Week 1: Rachel is… wondering if you can overdose on being Healthy and Safe

It’s my first day at BBC Oxford, and I arrive raring to go (and ridiculously, insanely early). I’m naively expecting to be able to rock up to my desk and start writing, but I haven’t factored in the massive exercise that is health and safety training.

Michael Buerk

This involves watching a two-hour long video starring Michael Buerk and some tigers (yes, really.) There’s also a checklist of precautions, almost all of which can be rephrased as ‘don’t break anything,’ ‘don’t kill anyone,’ or ‘use your common sense.’ So far, so good…

It’s not until day two that it really hits me. I’m writing for the Beeb! The first ‘article’ is actually just an ‘all about me’ piece, which is worse than a UCAS personal statement, and at first I don’t know where to start. But when it finally goes up on the web, I have to resist the temptation to tell everyone I know. (I fail miserably and the link goes straight on my facebook page. Oops.)

The rest of the week I’m not in the office, but that doesn’t stop me sending my poor colleagues emails every ten minutes, or ringing up everyone I can think of asking them for an interview. The tactic works, though, and I find myself agreeing to pull out of a netball tournament with my ex-workmates (sorry ladies!) so I can rush off to Soho for coffee with a lovely girl from dance troupe Ockham’s Razor. Oh dear. Week one, and it looks like I’ve already been well and truly devoured by the BBC.

The verdict

Highs: My first articles have appeared on the site. Ohmygodohmygodohmygod I’ve been published!
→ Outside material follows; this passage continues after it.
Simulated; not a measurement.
{"formula": "BaAg2S2", "space_group": "P-3m1", "property": "point defect", "of": {"defect": "Cl on S's site"}, "method": {"name": "HSE06 supercell at one k-point, with the atoms held where r²SCAN left them after a search in PBEsol, and corrected for its size", "program": "VASP 6.6.1, with our DFT code for the band gap and the permittivities, and pydefect 0.10.1 for the correction"}, "notes": ["Charges from +1 to −1 were calculated, in a supercell of 50 atoms whose images lie 10.5 Å apart. There, at one mean-value k-point, away from Γ, VASP relaxed eleven defect structures with PBEsol, and then, with r²SCAN, the best at each charge that the defect held. A relaxation stops, often at its first step in the second functional, once it is predicted to gain under 4 meV more in the first or 8 meV in the second, and that gain is counted. One that runs out of steps may have up to 50 meV left. The size correction (after Kumagai and Oba) uses a static permittivity of 13.4 to 15.9 by axis.", "Only the nearest neighbours are listed, so longer bonds may be left out.", "A shallow level's depth isn't the hybrid's own, since the model takes its mass and permittivity from the study in r²SCAN.", "The remaining notes are on the crystal's structure and ground state.", "A real form can lie above another if it is made at high pressure or temperature. DFT can also misrank two forms, as r²SCAN puts rutile above anatase, and hcp Co above bcc.", "r²SCAN puts Cu's and Ag's filled d levels too high, so such a compound's gap is typically 0.6 to 1.1 eV too narrow, and can close."], "caution": "Some of these results are doubtful; see the notes after them.", "structure": {"cell": {"a": 4.385, "c": 7.241}, "sites": [["Ag", "2d", "1/3", "2/3", 0.3764], ["Ba", "1a", 0, 0, 0], ["S", "2d", "1/3", "2/3", 0.7441]], "relaxed_in": "r²SCAN", "starting_structure": "a measured one from the Crystallography Open Database"}, "values": {"host_band_gap_eV": 1.97, "stable_charges": [1, 0], "transition_levels": [{"charges": "+1/0", "above_valence_band_eV": 1.95, "below_conduction_band_eV": 0.01, "kind": "shallow donor"}]}, "ground_state": {"method": "r²SCAN", "program": "our DFT code", "energy_above_hull_meV_per_atom": 26, "magnetic_order": "none"}, "notes_on_the_results": {"notes": ["VASP then ran HSE06 on two of the defect's structures and on the perfect cell, with the atoms held. Those are the states that were stable in r²SCAN or might become so, and the hybrid hasn't tested any other charge. The valence-band top is the perfect cell's highest level, moved by r²SCAN's step from its k-point to the true top, and the gap of 2.0 eV is HSE06's by our DFT code.", "As the Fermi level rises through the gap, the defect's charge goes from +1 to 0. (+1/0) is shallow: no deeper state of its electron was found, and a hydrogen-like model with a calculated band mass of 0.22 free-electron masses binds it by roughly 0.013 eV. No negative state was found to be stable in the gap.", "Counting from the valence-band top, the study from r²SCAN's energies, in the same gap, has (+1/0) shallow, about 0.013 eV from the conduction-band bottom by a hydrogen-like model.", "At a charge of +1, it has 4 Ag at 2.85 to 3.47 Å and 3 Ba at 3.12 to 3.15 Å, where S had 4 Ag at 2.67 Å and 3 Ba at 3.14 Å, and 3 Ag atoms have moved 0.7 Å away from the defect's site.", "In HSE06 some of the charge is in a band at a charge of 0, so that state is left out.", "At a charge of 0 at least one starting structure didn't settle, or rearranged the whole cell, and is left out. At a charge of −1 the extra electrons spread widely from each of the search's usual starting structures that settled in PBEsol, whose conduction band lies too low. So four distorted starting structures were relaxed again at a k-point where that band lies 0.68 eV higher. The lowest structure that kept those electrons localised was relaxed in r²SCAN at the usual k-point, and kept them there too.", "These further numbers aren't settled. A state at a charge of 0 isn't counted, since some of the charge is in a band. If it is counted, then by HSE06's own states, at +1 and 0, (+1/0) lies 0.55 eV inside the conduction band. The energy of so spread an electron depends on the cell. At its one k-point, the perfect crystal's lowest empty level lies 0.76 eV above the conduction-band bottom, and the electron gains up to 0.11 eV by exchange with itself.", "The remaining notes are on the crystal's structure and ground state.", "The crystal lies 26 meV per atom above another structure of this formula, one from our own calculations in space group R-3."], "on_the_method": {"known_error": "Twenty donors' levels were 0.13 eV from measured ones on average, but the eight deeper than 0.1 eV were 0.3 off and the worst 1.2."}}, "run_times": {"this_property": ["Our DFT code, r²SCAN single point (5 atoms, 108 k-points): 7 s on 4 vCPUs (Intel Xeon).", "Our DFT code, HSE06 single point (5 atoms, 144 k-points): 25 s on 16 vCPUs (Intel Xeon).", "Our DFT code, r²SCAN single point with band energies (5 atoms, 196 k-points, bands at 4 k-points): 9 s on 4 vCPUs (Intel Xeon).", "Our DFT code, r²SCAN DFPT Γ-point phonons, permittivity and Born charges with their ground state (5 atoms, 240 k-points, further k-points of its own for the field's response): 23 s on 16 vCPUs (AMD EPYC).", "pydefect, finite-size charge corrections, 12 runs: 2 to 3 s each on 4 vCPUs, summing to 28 s.", "Its runs, timed or not, include those on the perfect crystal, and the semilocal search for the defect's structures."]}}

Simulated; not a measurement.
{"formula": "TlMgTiCl6", "space_group": "Cc", "property": "orbital make-up of the electronic states", "method": {"name": "r²SCAN+U+rVV10 (U = 1.4 eV on Ti), with Löwdin's projections of the states", "program": "our DFT code", "known_error": "In our tests on eleven compounds of Cr to Ni, VASP's U, which acts on other orbitals than our DFT code's, gave the d states 1 to 9 points more of the valence edge, in one made the lowest empty state another band's, and moved the d states' centre up by up to 0.4 eV and the anion's p down by up to 0.6 in the five where those were compared, while another choice of orbitals often changes a share by 10 to 60% of itself."}, "notes": ["Our DFT code projects the states on free atoms' orbitals, made orthogonal by Löwdin's method, and our own script averages over energy, so counts and shares are approximate.", "A shell's centre is the mean energy of the middle 80% of its filled states, over all its element's atoms, and its marks are the means around their 10% and 90% points. Its count includes its share of the bonds, so a formally empty shell has one too.", "Energies are from the valence-band top, and states are counted down to −17 eV. A shell may have gaps between its marks, so its centre is a mean and needn't be a level. Weight in a distant band can pull a mark far out, and the centre too.", "The U lowers the filled states of the shell that it acts on and raises the empty ones, so these figures depend on its size.", "The shares of the highest filled and the lowest empty state are means over any states that are degenerate with them. Those within 0.3 eV can differ, since a flatter band nearby can outweigh that state.", "The rest of the states lies in shells that aren't named, such as most elements' outer s, or in no orbital, as between the atoms. Most metals' empty p shells aren't projected on, so their neighbours' counts and shares take in part of that weight.", "These states are calculated without spin–orbit coupling, which would split Tl 6p.", "The remaining notes are on the crystal's structure and ground state.", "The crystal's structure is within 0.1 Å of space group P-31c.", "In our tests on five chlorides and bromides, the gap in r²SCAN with a U was up to 1.5 eV too narrow.", "r²SCAN+U+rVV10 can choose the wrong magnetic order, or give one to a crystal that really has none.", "A U can give moments to a compound with one d electron that really has none, as it does the metal SrVO₃, and VO₂, whose ions really pair.", "With a U, an order of the d orbitals can distort a crystal far more than it really does."], "caution": "The crystal's structure or ground state is in some doubt; see the notes after the results.", "structure": {"cell": {"a": 6.427, "b": 11.132, "c": 13.768, "beta": 90.06}, "sites": [["Tl", "4a", 0, 0.0003, 0], ["Mg", "4a", 0.0058, 0.3348, 0.75], ["Ti", "4a", 0.0021, 0.3328, 0.25], ["Cl", "4a", 0.1266, 0.4973, 0.1463], ["Cl", "4a", 0.1844, 0.1873, 0.1491], ["Cl", "4a", 0.1941, 0.1845, 0.6484], ["Cl", "4a", 0.3124, 0.3143, 0.3512], ["Cl", "4a", 0.3183, 0.3115, 0.8538], ["Cl", "4a", 0.3745, 0.0047, 0.8513]], "relaxed_in": "r²SCAN+U+rVV10 (U = 1.4 eV on Ti)", "starting_structure": "a calculated one from the Alexandria database"}, "values": {"filled_shells": {"Tl 6s": {"electrons_per_atom": 2.0, "centre_eV": -3.7, "lower_mark_eV": -5.5, "upper_mark_eV": -1.3}, "Tl 6p": {"electrons_per_atom": 0.7, "centre_eV": null, "lower_mark_eV": null, "upper_mark_eV": -2.5}, "Ti 3d": {"electrons_per_atom": 2.4, "centre_eV": -2.5, "lower_mark_eV": null, "upper_mark_eV": -0.1}, "Cl 3p": {"electrons_per_atom": 5.6, "centre_eV": -3.11, "lower_mark_eV": -4.6, "upper_mark_eV": -2.0}}, "shares_within_0.3_eV_of_the_valence_band_top_percent": {"Ti 3d": 77, "Cl 3p": 20, "Tl 6p": 1, "the rest": 2}, "shares_within_0.3_eV_of_the_conduction_band_bottom_percent": {"Ti 3d": 86, "Cl 3p": 10, "Tl 6p": 2, "the rest": 2}, "shares_of_the_highest_filled_state_percent": {"Ti 3d": 75, "Cl 3p": 23, "Tl 6s": 1, "the rest": 1}, "shares_of_the_lowest_empty_state_percent": {"Ti 3d": 87, "Cl 3p": 6, "Tl 6p": 5, "the rest": 3}, "other_spins_edge_below_the_valence_band_top_eV": 0.96, "other_spins_edge_above_the_conduction_band_bottom_eV": 0.62, "top_and_bottom_have_opposite_spins": false}, "ground_state": {"method": "r²SCAN+U+rVV10", "program": "our DFT code", "energy_above_hull_meV_per_atom": 22, "magnetic_order": "ferromagnetic", "kind_of_order_is_decided_in_this_method": false}, "notes_on_the_results": {"notes": ["Part of Tl 6p lies far down, among the s bands, which pull its lower mark down to −15.5 eV, and can pull its centre too, which comes out at −6.33 eV, so neither is given as a value.", "Part of Ti 3d lies far down, among the s bands, which pull its lower mark down to −7.4 eV, so that isn't given as a value.", "The remaining notes are on the crystal's structure and ground state.", "The crystal's relaxation began in space group P-31c with 18 atoms in the primitive cell, and didn't keep that symmetry.", "The magnetic order is undecided, since the lowest states are too close to rank with confidence.", "The gap depends on the order: in r²SCAN+U+rVV10 and on the same k-points, another state, with opposed spins and no net moment, has a gap that is 0.07 eV wider.", "The electrons with a U may settle in several states, and this is the lowest that a search found in this cell."]}, "run_times": {"this_property": ["Our DFT code, r²SCAN+U+rVV10 single point with density of states (18 atoms, 75 k-points, 400-point k-mesh for the density of states, spin-polarised): 5.0 min on 16 vCPUs (Intel Xeon)."]}}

Sighs: The health and safety video. “If you’re exposed to noise that causes pain in your ears, you should get away from it as quickly as you can,” Michael Buerk says at one point. Brilliant, I feel like replying. Does that mean I can switch you off?

Week 0: Rachel is… wishing she’d got the recipe for the BBC cocktail

It’s 10am on Thursday morning. I’m sitting in the dark, in a room full of people I don’t know, having just got very lost and cross on the M4. I’m wearing a badge with my name on it. We’re being talked through video clips of all the wonderful things Blast reporters did last year, and I’m beginning to feel a bit scared.

Welcome to the BBC Blast induction – a two-day training course in Bristol designed to jump-start the 2008 team with a whole bundle of different workshops and seminars. After the intro, we’re divided into groups which we’ll stay in for the rest of the course. Mine is full of lovely chatterboxes: once the girls bound over and say ‘Hi! We’re your group,’ none of us stop talking until Friday afternoon. What was I worried about?

The workshops are completely knackering, although there does seem to be an endless supply of coffee breaks and mars bars (clearly the secret to working at the Beeb is to maintain some kind of permanent sugar/caffeine high.) Day one includes a newsroom tour, writing for the web, and a gruelling session on audience trust.

Total posers!

We're not having a Blast at all

After all that, you’d have thought we’d just want to sleep. No chance! At dinner everyone lets their hair down and ends up heading out to a waterfront bar for mojitos. A few of the girls persuade the barman to make a special BBC (“Berry Berry Creamy,” apparently) cocktail, which tastes like raspberry ripple ice-cream. I could definitely get used to this.

By day two we’ve all ditched our name badges, and are really getting into the swing of things. At an interview workshop, we get completely carried away slating a guy who rudely interrupts our session, before finding out he’s only an actor illustrating a point about first impressions. Oops. Things get even better in photography, when our tutor zooms in on a hideous close-up of my eye to show everyone how much I need to tweeze my brows. Err… thanks!

By Friday afternoon, it seems like we’ve been here much longer than two days. I’ve got quite attached to the other Blastees, and I think everyone feels the same – there’s already talk of Facebook groups and Blast reunions. The workshops have been a massive plus too, and I feel much better prepared now that I know a bit more about what I’ll be doing.

So... here I come, Oxford! And I’m ready for anything. Except perhaps eating any more mars bars.

The verdict

Highs: The interview skills session was brilliant.

Sighs: My eyebrows need plucking, apparently!